By BILL HARRIS
Special to The Lede
There’s a scene in the first episode of HBO’s
WE OWN THIS CITY – debuting
Monday, April 25, only on Crave – that immediately sticks in the memory. In just 60 seconds, it highlights many of the challenges surrounding the fraught relationship between the police and the public.
Two Baltimore Police Department patrol cars have converged on a civilian vehicle, and two policemen have a man – presumably the driver of the car – pinned to the sidewalk, face-down and on his stomach. The cops are trying to handcuff the man’s hands behind his back.
But an agitated crowd has gathered, almost all of them holding up cell-phone cameras. Two other policemen at the scene are trying to hold back the civilians, but they’re screaming and yelling, taunting the police, hurling insults.
The two cops on the ground confer for a few seconds, and finally one of them says, “(Bleep) this, it’s not worth it.” They get up, and let the man go. The cop turns to the crowd and angrily shouts, “police yourselves,” before the squad cars drive away.
There’s so much to unpack there, and
WE OWN THIS CITY gives it a good try, from the ground up.
Based on a nonfiction book of the same name by
Baltimore Sun reporter Justin Fenton,
WE OWN THIS CITY was developed, written, and executive produced by David Simon and George Pelecanos. Simon, of course, was the creator of HBO’s legendary
THE WIRE – also on Crave, and also set in Baltimore – and he had an interesting take when asked about the afore-mentioned scene.
“One of the revolutions since we wrote THE WIRE is this thing,” said Simon, holding up his cell phone during a virtual panel interview. “It’s the cameras in these.
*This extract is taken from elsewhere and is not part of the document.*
Task: estimate the MACE-MPA-0 (machine-learned potential) result for trigonal ordered In0.5Ga0.5Bi (P3m1, trigonal).
Answer: c44 10.40 GPa

Q: What does DFT-r2SCAN give for an isolated sheet of tetragonal CuO2Sn (P4mm, tetragonal) (2-layer stack) (remark: doubtful)?
A: The density of states at the Fermi level is 0.239 states/eV per atom.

It used to be whatever happened on the street corner came down to my word against yours. Now it’s my word against whoever happens to have a camera. And so a lot of the most egregious stuff, that was always there … any patrolman on his beat, it’s a little bit of a dictatorship. You’re down to his words and his ethic. But not anymore. Technology has reached the point where we now see what bad police work is on a routine basis, and there’s proof of it. And so either police departments are going to figure out a way to do the job right, or we’re all in trouble.”
Simon described
WE OWN THIS CITY – which is a six-part limited series with a large ensemble cast that includes Jon Bernthal, Wunmi Mosaku, Jamie Hector, and Josh Charles – as a “coda” to THE WIRE, which originally aired from 2002 to 2008. While Simon still believes that THE WIRE was very realistic for its time period,
WE OWN THIS CITY represents what happened in the subsequent era of policing in Baltimore.
“Well, it’s a true story, this is where the scandal happened to the Gun Trace Task Force,” Simon said. “But Baltimore specifically – and I think this is common to many American cities – over the last 30 years they committed to fighting the drug war, to an aggressive drug prohibition, and to mass arrest as a result of that drug war. And as a consequence, it destroyed police work in a lot of fundamental ways.”
Simon continued, “The police officers who we’re writing about now (in WE OWN THIS CITY), they weren’t police officers in 2007 when we wrote the last pages of THE WIRE. You’re effectively looking at the next generation of what drug warring, and mass arrest, and a complete failure of policy did to the Baltimore department. To make an analogy to THE WIRE, people like Carver (Seth Gilliam) and Herc (Domenick Lombardozzi), they were being trained by people who still had some residual sense of what a police department was supposed to be. Now, a generation later, the Hercs and the Carvers, they’re the supervisors. They’re the people who are training the next generation. And it has become more profoundly dysfunctional and dystopian in one or two generations of policing.”